Marvin Schmitt - Download EMNIST manually

This is a quick reference for my future self, maybe it’s helpful for you as well.

TL;DR: Manual EMNIST data download requires directory name updates to make PyTorch happy. Need ./EMNIST/raw/<binaries>.

Problem: Automatic EMNIST download failed

Earlier today, I wanted to reproduce the results of a machine learning paper that uses the EMNIST digits data set to train a PyTorch model. Normally, PyTorch makes loading and even downloading data sets extremely easy for us. The torchvision.datasets module provides a handful of commonly used data sets with a user-friendly API. Most importantly for us right now, the data set loaders come with the convenient download=True argument to download a data set automatically:

import torchvision

train_data = torchvision.datasets.EMNIST(
  root="./", 
  split="digits", 
  train=True,
  download=True
)

Unfortunately, that throws a RuntimeError:

RuntimeError: File not found or corrupted.

Next, I wanted to just download the data from a URL via torchvision.datasets.util.download_url(...). I found a handful of EMNIST URLs on the internet, but either got the same old File not found or corrupted or an SSL error.

Fix: Manual download and directory adjustments

Here’s a brief list of steps for downloading the EMNIST data manually and then preparing the directory for torchvision.datasets.EMNIST(..., download=False).

Step 1: Download the files

Go to the official EMNIST website (Link) and head to Binary format as the original MNIST dataset.
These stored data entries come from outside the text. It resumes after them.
Simulation summary

At the r2SCAN level, scandium replacing hafnium (ScHf) in orthorhombic WHfSi (#62) (site fraction 1/8) shows a DOS near EF (about ±0.4 eV) of 0.339 states/eV per atom.
According to SCAN+rVV10, tetragonal Al3CuCo2 (#123) has a DOS near EF (about ±0.4 eV) of 0.364 states/eV per atom.
According to HSE06, cadmium replacing zinc (CdZn) in monoclinic Al3Zn (#12) (site fraction 1/9) has a DOS near EF (about ±0.4 eV) of 0.335 states/eV per atom.
At the PBEsol level, a neutral lanthanum-on-magnesium antisite (LaMg) (9-fold site) in tetragonal ScLa3Mg4 (#123) (32-atom supercell) shows a DOS near EF (about ±0.4 eV) of 1.077 states/eV per atom.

Simulation summary

formula; space group; system; measured; theory; result
PbSnTe2; R-3m; -; -; HSE06@PBE; calculated band gap 0.53 eV
Ga3InN; Pm-3m; -; -; PBEsol; "density of states within about 0.2 eV of the Fermi level 0.461 states/eV per atom; Drude plasma energy (mean over directions) 5.965 eV; resistivity times mean free path, ρλ (mean over directions) 9.996 10⁻¹⁶ Ω m²"
barium dibromide; Pnma; using the BaCl2 cell parameters; -; PBEsol; "mean distance to the nearest neighbour 3.099 Å; mean distance from the Br site to its first shell of neighbours 3.394 Å"
table salt; -; -; shear modulus 14.9 GPa, Young's modulus 40 GPa (rock salt), C11 48.6 GPa (NaCl type, single crystal), C12 12.6 GPa (single crystal), C44 12.8 GPa (halite, single crystal, 298 K); PBE; "hole mass (harmonic mean over directions) 1.366 m_e; shear modulus (Hill average) 14.19 GPa; Young's modulus (Hill average) 35.47 GPa; elastic constant C11 47.24 GPa; elastic constant C12 11.82 GPa; elastic constant C44 12.23 GPa"
BeS2Sn; P-4m2; using the BeZnS2 cell parameters; -; PBEsol; "mean distance to the nearest neighbour 2.106 Å; mean distance from the Sn site to its 4 nearest neighbours 2.520 Å"
CSi2; I-4m2; -; -; PBEsol; volume 12.9 Å³ per atom
alpha-elemental tin; -; biaxially strained by +1% in the (001) plane; -; r²SCAN; "density of states within about 0.2 eV of the Fermi level 0.035 states/eV per atom; energy relative to the unstrained cell 1.474 meV/atom; mean in-plane stress, positive in tension 0.652 GPa"
GaBNP; P3m1; -3% biaxial strain in the (0001) plane; -; revPBE; mean electron effective mass 0.24 electron masses
rocksalt lead(II) selenide; -; biaxially strained by -0.8% in the (001) plane; unstrained PbSe (Fm-3m): volume 28.67 Å³/atom (298 K, diffraction); PBEsol+SOC; volume 27.7 Å³ per atom
CNNb2W2; P4mm; -; -; PBEsol; formation energy -0.61 eV per atom
layered LiRhO2; R-3m; -; a = 3.02, c = 14.3 Å (CsCl2I type); PBEsol; "density 6.325 g/cm³; mean distance to the nearest neighbour 2.079 Å; lattice constant a 3.047 Å; lattice constant c 13.89 Å; mean distance from the Rh site to its 6 nearest neighbours 2.050 Å"
TaAlRu2; P4/mmm; -; -; MACE-MPA-0 (machine-learned potential); "shear modulus (Hill average) 132.0 GPa; Young's modulus (Hill average) 340.3 GPa; elastic constant C11 449.0 GPa; elastic constant C12 174.1 GPa; elastic constant C13 168.6 GPa; elastic constant C33 495.9 GPa"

Alternatively, here’s the link: EMNIST Direct Download Link

That archive with the great name gzip.zip has a size of approximately 500MB.

Step 2: Unpack the `gzip.zip` archive

Head to your project’s data directory (or global data directory if you have that) and unpack the previously downloaded gzip.zip archive there. You will get a folder gzip/ that contains a whole lot of *.gz files:

.
└── gzip
    ├── emnist-balanced-mapping.txt
    ├── emnist-balanced-test-images-idx3-ubyte.gz
    ├── emnist-balanced-test-labels-idx1-ubyte.gz
    ├── emnist-balanced-train-images-idx3-ubyte.gz
    ├── emnist-balanced-train-labels-idx1-ubyte.gz
    ├── ...
    ├── emnist-digits-mapping.txt
    ├── emnist-digits-test-images-idx3-ubyte.gz
    ├── emnist-digits-test-labels-idx1-ubyte.gz
    ├── emnist-digits-train-images-idx3-ubyte.gz
    ├── emnist-digits-train-labels-idx1-ubyte.gz
    ├── ...
    ├── emnist-mnist-mapping.txt
    ├── emnist-mnist-test-images-idx3-ubyte.gz
    ├── emnist-mnist-test-labels-idx1-ubyte.gz
    ├── emnist-mnist-train-images-idx3-ubyte.gz
    └── emnist-mnist-train-labels-idx1-ubyte.gz

EMNIST splits

You’ll notice a structure: There are different splits, encoded in the filenames as emnist-<split>-.... This <split> corresponds to the split=... argument in torchvision.datasets.EMNIST. For this project, I only needed the digits split, so I deleted the files of all the other splits.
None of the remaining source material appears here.